What is the reason that dask dataframe takes long time to compute regardless of the size of dataframe and number of partitions. How to avoid this from happening ? What is the reason behind it?
Problem -
I’m currently working on AWS Sagemaker with ml.c5.2xlarge instance type and the data is in S3 bucket. I did not connect to client as I was not able to. I’m getting this error when I ran the client through local cluster → AttributeError: MaterializedLayer’ object has no attribute ‘pack_annotations’
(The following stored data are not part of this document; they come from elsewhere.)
First-principles data

Task: estimate the a dielectric-dependent hybrid + spin-orbit coupling result for BaZrO3/SrZr0.5Ti0.5O3 on PbHfO3(001).
Answer: VBO (first layer − the second layer) -0.267 eV, calculated energy gap of the first layer 5.282 eV and calculated energy gap of the second layer 4.385 eV

Q: What does HSE06 + spin-orbit coupling give for an In0.1875Al0.625Ga0.1875N/Ga0.4375Al0.5625N heterostructure grown on GaN(0001) (remark: this method failed a lab check: barrier for holes)?
A: The VBO (first layer − the second layer) is 0.057 eV.

Q: What does a dielectric-dependent hybrid + spin-orbit coupling give for a PbSn0.5Zr0.5O3/SrSnO3 heterostructure grown on PbSn0.5Zr0.5O3(001)?
A: The VBO (first layer − the second layer) is 1.246 eV, the calculated energy gap of the first layer is 3.577 eV and the calculated energy gap of the second layer is 4.048 eV.

Task: estimate the a dielectric-dependent hybrid + spin-orbit coupling result for a β-Ga1.5Al0.5O3/β-In0.25Al0.75GaO3 heterostructure grown on β-Ga2O3(001) (remark: this method failed a lab check: barrier for holes).
Answer: VBO (first layer − the second layer) 0.054 eV

Task: estimate the HSE06 + spin-orbit coupling result for a Hg0.0625Zn0.9375S0.8125Te0.1875/GaP0.4375As0.5625 heterostructure grown on Ge(110).
Answer: VBO (first layer − the second layer) -0.697 eV, calculated energy gap of the first layer 2.085 eV and calculated energy gap of the second layer 1.595 eV

Q: What does a dielectric-dependent hybrid + spin-orbit coupling give for Sr0.5Pb0.5SnO3/Sr0.5Ca0.5ZrO3 on Sr0.5Ca0.5ZrO3(001)?
A: The VBO (first layer − the second layer) is 0.963 eV, the calculated energy gap of the first layer is 3.289 eV and the calculated energy gap of the second layer is 6.002 eV.

Task: estimate the a dielectric-dependent hybrid + spin-orbit coupling result for a K0.5Ag0.5Ta0.75Nb0.25O3/LaIn0.25Sc0.75O3 heterostructure grown on LaIn0.25Sc0.75O3(001).
Answer: VBO (first layer − the second layer) 0.316 eV, calculated energy gap of the first layer 3.153 eV and calculated energy gap of the second layer 6.370 eV

Q: What does a dielectric-dependent hybrid + spin-orbit coupling give for a BiAlO3/Bi0.5La0.5GaO3 heterostructure grown on BiAlO3(001)?
A: The VBO (first layer − the second layer) is 0.383 eV, the calculated energy gap of the first layer is 2.973 eV and the calculated energy gap of the second layer is 3.873 eV.

Q: What does HSE06 + spin-orbit coupling give for a Sn0.125Ge0.875/Ga0.6875In0.3125P heterostructure grown on GaAs(110)?
A: The VBO (first layer − the second layer) is 1.219 eV, the calculated energy gap of the first layer is 0.268 eV and the calculated energy gap of the second layer is 1.924 eV.

Q: What does HSE06 + spin-orbit coupling give for In0.5625Al0.4375P/Zn0.5Cd0.5S on Ge(110)?
A: The VBO (first layer − the second layer) is 0.912 eV, the calculated energy gap of the first layer is 2.101 eV and the calculated energy gap of the second layer is 2.544 eV.

Task: estimate the HSE06 + spin-orbit coupling result for an InP/Zn0.1875Cd0.3125Mg0.5Se heterostructure grown on InP(110).
Answer: VBO (first layer − the second layer) 0.843 eV, calculated energy gap of the first layer 1.384 eV and calculated energy gap of the second layer 2.511 eV

Task: estimate the a dielectric-dependent hybrid + spin-orbit coupling result for a Pb0.5Ba0.5ZrO3/SrSnO3 heterostructure grown on BaSnO3(001).
Answer: VBO (first layer − the second layer) 1.117 eV, calculated energy gap of the first layer 4.289 eV and calculated energy gap of the second layer 3.928 eV

Task: estimate the a dielectric-dependent hybrid + spin-orbit coupling result for a CaTi0.25Zr0.75O3/LaGaO3 heterostructure grown on GdScO3(001).
Answer: VBO (first layer − the second layer) -0.236 eV, calculated energy gap of the first layer 4.996 eV and calculated energy gap of the second layer 5.561 eV

In the lab, the interface of SrTiO3 with LaAlO3 shows a valence band offset of 0.35 eV (SrTiO3's edge is the higher, LaAlO3 film grown by molecular beam epitaxy on SrTiO3, core-level photoemission).
Task: estimate the a dielectric-dependent hybrid + spin-orbit coupling result for a SrTiO3/LaAlO3 heterostructure grown on NdGaO3(001).
Answer: VBO (first layer − the second layer) 0.184 eV, calculated energy gap of the first layer 3.520 eV and calculated energy gap of the second layer 5.436 eV

Task: estimate the a dielectric-dependent hybrid + spin-orbit coupling result for KTaO3/PbHf0.75Sn0.25O3 on PbHf0.75Sn0.25O3(001).
Answer: VBO (first layer − the second layer) -0.617 eV, calculated energy gap of the first layer 3.541 eV and calculated energy gap of the second layer 3.569 eV

Task: estimate the HSE06 + spin-orbit coupling result for a Zn0.9375Cd0.0625S0.375Se0.625/Sn0.03125Ge0.96875 heterostructure grown on Ge(110).
Answer: VBO (first layer − the second layer) -1.746 eV, calculated energy gap of the first layer 2.372 eV and calculated energy gap of the second layer 0.579 eV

So, I proceeded without connecting with anything specific, there by it is now on Default. (Cluster, Workers: 4, Cores: 8,Memory: 16.22 GB )
shape = df.shape
nrows = shape[0].compute()
print("nrows",nrows)
print(df.npartitions)
I tried to perform compute on 24700000 records (~27M), with 23 partitions and the time taken to execute is CPU times: user 4min 48s, sys: 12.9 s, total: 5min 1s Wall time: 4min 46s
For nrows 5120000 (~5M), with 23 partitions, and the time taken to execute is CPU times: user 4min 50s, sys: 12 s, total: 5min 2s Wall time: 4min 46s
For nrows 7697351 (~7M) with 1 partition, The time taken is CPU times: user 5min 4s, sys: 10.6 s, total: 5min 14s Wall time: 4min 52s
I performed the same operations in Pandas with 7690000 (~7M) and the time take to execute is CPU times: user 502 µs, sys: 0 ns, total: 502 µs Wall time: 402 µs
I’m just trying to find the shape of the data, But in Dask regardless of the type of operation the dask is taking same time to perform one compute operation.
May I know what is the reason behind this and what do I